System and Infrastructure Preparedness

  • Assess Cryptographic Support: For each system, determine if software and hardware can support PQC. Plan OS and library upgrades (e.g. OpenSSL, SSH, TLS stacks) that include PQC primitives. For example, upgrade to releases (like RHEL 10) already shipping preliminary post-quantum modules (ML-KEM for key exchange, ML-DSA for signatures).

  • Key Management & Certificates: Plan key management upgrades: shorter certificate lifetimes and automated renewal will be needed during migration. Update certificate authorities (internal CAs or PKI) to issue PQC or hybrid certificates. Ensure public-key infrastructure (PKI) components (CAs, OCSP, CRLs) can handle new algorithms. Design backward-compatible certificate chains (e.g. dual-signature certificates) if needed.

  • Hardware and Firmware: Work with hardware vendors on PQC readiness. Next-generation HSMs, TPMs, secure elements and firmware should support NIST PQC algorithms (FIPS 140-3 validation expected in 2025). Plan for hardware/firmware updates (UEFI Secure Boot, TPM microcode) that can load new crypto code. For devices that cannot be updated, plan their phase-out.
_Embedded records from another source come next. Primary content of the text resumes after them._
N 8.911 2.448 8.467
N 5.834 3.223 8.505
N 2.709 4.001 8.499
N 11.132 4.707 8.475
N 4.986 6.269 8.534
N 10.251 7.796 8.489
N 7.187 8.553 8.537
N 4.122 9.313 8.545
N 9.427 10.804 8.499
N 8.024 5.504 8.557
N 1.005 10.091 8.555
Ga 10.261 1.167 9.023
Ga 0.142 6.513 8.992
Ga 7.155 1.942 9.139
Ga 4.043 2.718 9.076
Ga 9.364 4.212 9.136
Ga 2.333 8.803 9.13
Ga 4.537 11.127 9.137
Ga 1.899 0.395 9.241
Ga 0.968 3.453 9.2
Ga 6.258 4.976 9.247
Ga 3.219 5.756 9.167
Ga 8.502 7.279 9.205
Ga 5.452 8.024 9.217
Ga 10.739 9.537 9.219
Ga 7.667 10.336 9.175
N 10.222 1.182 10.897
N 0.2 6.518 10.858
N 3.972 2.758 10.958
N 7.112 1.953 11.085
N 9.345 4.201 11.071
N 3.232 5.753 11.096
N 2.367 8.809 11.087
N 7.731 10.363 11.12
N 4.522 11.15 11.119
N 0.888 3.43 11.225
N 8.494 7.267 11.175
N 5.472 8.05 11.236
N 1.918 0.407 11.291
N 6.204 4.95 11.253
N 10.781 9.479 11.259
Ga 4.122 9.344 11.512
Ga 11.091 4.843 11.626
Ga 1.893 7.007 11.63
Ga 6.789 0.159 11.713
Ga 0.418 1.568 11.728
Ga 8.908 2.413 11.676
Ga 5.706 3.116 11.746
Ga 10.329 7.59 11.704
Ga 9.525 10.906 11.692
Ga 3.738 1.048 11.767
Ga 2.707 3.997 11.819
Ga 8.003 5.449 11.781
Ga 7.259 8.616 11.9
Ga 1.08 10.04 11.937
Ga 4.912 6.267 11.982
O 10.556 6.057 13.027
O 10.962 0.331 13.187
O 4.878 2.037 13.215
H 2.741 3.948 13.34
O 6.642 -0.176 13.447
O 8.928 1.98 13.432
F 1.615 6.829 13.358
O 8.145 5.297 13.569
O 7.409 8.935 13.688
O 1.518 9.776 13.655
O 4.81 6.363 13.793
Si 9.572 5.581 14.248
Si 9.823 0.93 14.264
Si 7.075 10.353 14.418
O 8.504 11.117 14.748
Si 4.96 2.425 14.826
O 6.059 3.638 14.87
O 10.138 4.244 14.928
O 3.262 8.127 14.939
Si 2.415 9.5 14.955
O 3.541 10.687 14.976
Si 3.959 6.684 15.138
O 3.507 2.906 15.34
O 9.617 6.828 15.275
O 2.87 5.49 15.388
O 10.593 1.689 15.461
O 0.986 3.528 15.661
O 6.102 10.24 15.719
O 5.456 1.209 15.756
Si 10.902 3.221 15.921
Si 2.501 4.025 15.951
O 7.388 5.824 16.042
Si 4.743 11.091 15.991
Si 6.781 4.302 16.169
O 1.532 9.552 16.294
Si 8.523 6.942 16.45
O 4.841 6.797 16.538
O 7.906 3.276 16.701
O 8.183 8.52 16.657
O 10.498 9.869 16.858
O 5.626 4.433 17.303
O 10.357 3.371 17.455
O 2.6 4.067 17.543
Si 0.494 9.585 17.504
Si 9.019 9.646 17.492
O 4.241 10.809 17.501
O 8.105 10.969 17.681
Si 5.285 5.931 17.855
O 9.128 6.477 17.876
Si 8.832 3.2 18.04
O 0.522 8.165 18.304
O 0.917 10.787 18.527
O 6.612 6.418 18.699
O 8.604 1.815 18.823
Si 2.747 4.864 18.923
O 4.06 5.82 18.897
Si 4.885 -0.161 19.027
Si 8.017 0.321 18.992
O 9.369 9.186 19.014
O 8.368 4.357 19.086
Si 8.148 5.965 19.067
O 6.425 0.302 19.151
O 1.464 5.807 19.211
O 3.99 1.171 19.279
Si 0.997 7.306 19.596
Si 1.19 -0.135 20.05
O 2.915 3.674 19.987
O 4.04 10.071 20.025
O 2.27 8.063 20.247
O 1.624 1.414 20.253
Si 3.105 2.105 20.274
O 8.147 11.078 20.34
Si 9.428 10.098 20.36
O 8.612 6.609 20.468
O 10.696 11.091 20.482
O 11.243 7.144 20.66
Si 2.871 9.395 20.939
O 1.691 10.495 21.059
Si 9.778 7.365 21.299
O 9.473 8.949 21.484
O 3.913 2.163 21.676
O 5.42 0.063 22.322
O 3.247 8.964 22.475
Si 4.811 1.471 22.791
O 9.675 6.758 22.831
O 5.723 8.956 23.401
O 4.923 4.461 23.499
O 11.069 4.572 23.536
O 1.134 7.63 23.491
O 9.766 2.217 23.624
O 6.014 2.261 23.559
O 8.373 4.415 23.62
O 2.326 5.021 23.564
O 1.125 1.195 23.732
O 6.976 6.552 23.654
O 7.785 -0.244 23.81
O 4.283 6.894 23.784
O 8.303 8.634 23.833
Si 2.28 8.702 23.77
O 9.912 10.647 23.825
Ga 5.601 10.69 23.794
O 3.714 0.965 23.937
Ga 0.759 5.889 23.913
Si 8.533 7.05 23.937
O 1.598 10.185 23.88
Si 9.795 3.759 24.041
Ga 6.619 4.044 23.963
Ga 10.857 0.889 24.095
Si 3.771 5.374 24.089
Si 5.736 7.554 24.08
Si 8.445 10.168 24.242
Si 2.299 0.261 24.255
H 7.657 1.546 25.04
H 1.494 3.072 24.994
H 11.131 9.341 24.98
H 4.661 2.405 25.113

  • Crypto Agility by Design: Architect systems for algorithm agility. Use modular libraries and crypto APIs that allow selecting algorithms at runtime. Where possible, employ algorithm identifiers (from upcoming standards) to allow seamless switching. Checklist: design crypto-agile patterns and document how to integrate new PQC algorithms.

  • Short-Term Mitigations: Until full PQC is in place, use layered protections: consider hybrid encryption (classical + quantum) in tunnels or storage, and employ out-of-band safeguards for critical keys. For example, use double-wrapping of keys or split-key storage as a temporary measure.

Phased Rollout and Deployment

  • Staged Migration:

    • Roll out PQC in phases.

    • Start with new systems and those where software is easiest to update.

    • Next migrate mission-critical applications (e.g. cloud services, VPNs, code signing).

    • Finally address legacy/embedded systems. Follow the “high-risk by 2030, complete by 2035” sequence.

  • Hybrid Adoption:

    • During transition, use hybrid cryptography extensively: operate classical and PQC algorithms in parallel.

    • For example, enable hybrid cipher suites so session keys are secured by both classical and quantum-resistant key exchanges.

    • Update clients/browsers and servers to support the latest IETF PQC drafts (expected ~2027).

    • Ensure that fallback to classical crypto is well-defined until full PQC acceptance.

  • Key Rollout:

    • Migrate keys and certificates in a controlled way.

    • Issue new PQC or hybrid certs alongside old ones.

    • Phased certificate renewal (shorter lifetimes) can help cut over smoothly.

    • Revoke and replace old certificates systematically.

    • Use load-balanced or canary deployments: migrate a subset of traffic to PQC endpoints to monitor behavior before full cutover.

  • Monitoring & Alerting:

    • Implement crypto health monitoring to detect any rollback to vulnerable algorithms.

    • Instrument logs and alerts for mismatches in expected algorithms or failures in hybrid negotiation.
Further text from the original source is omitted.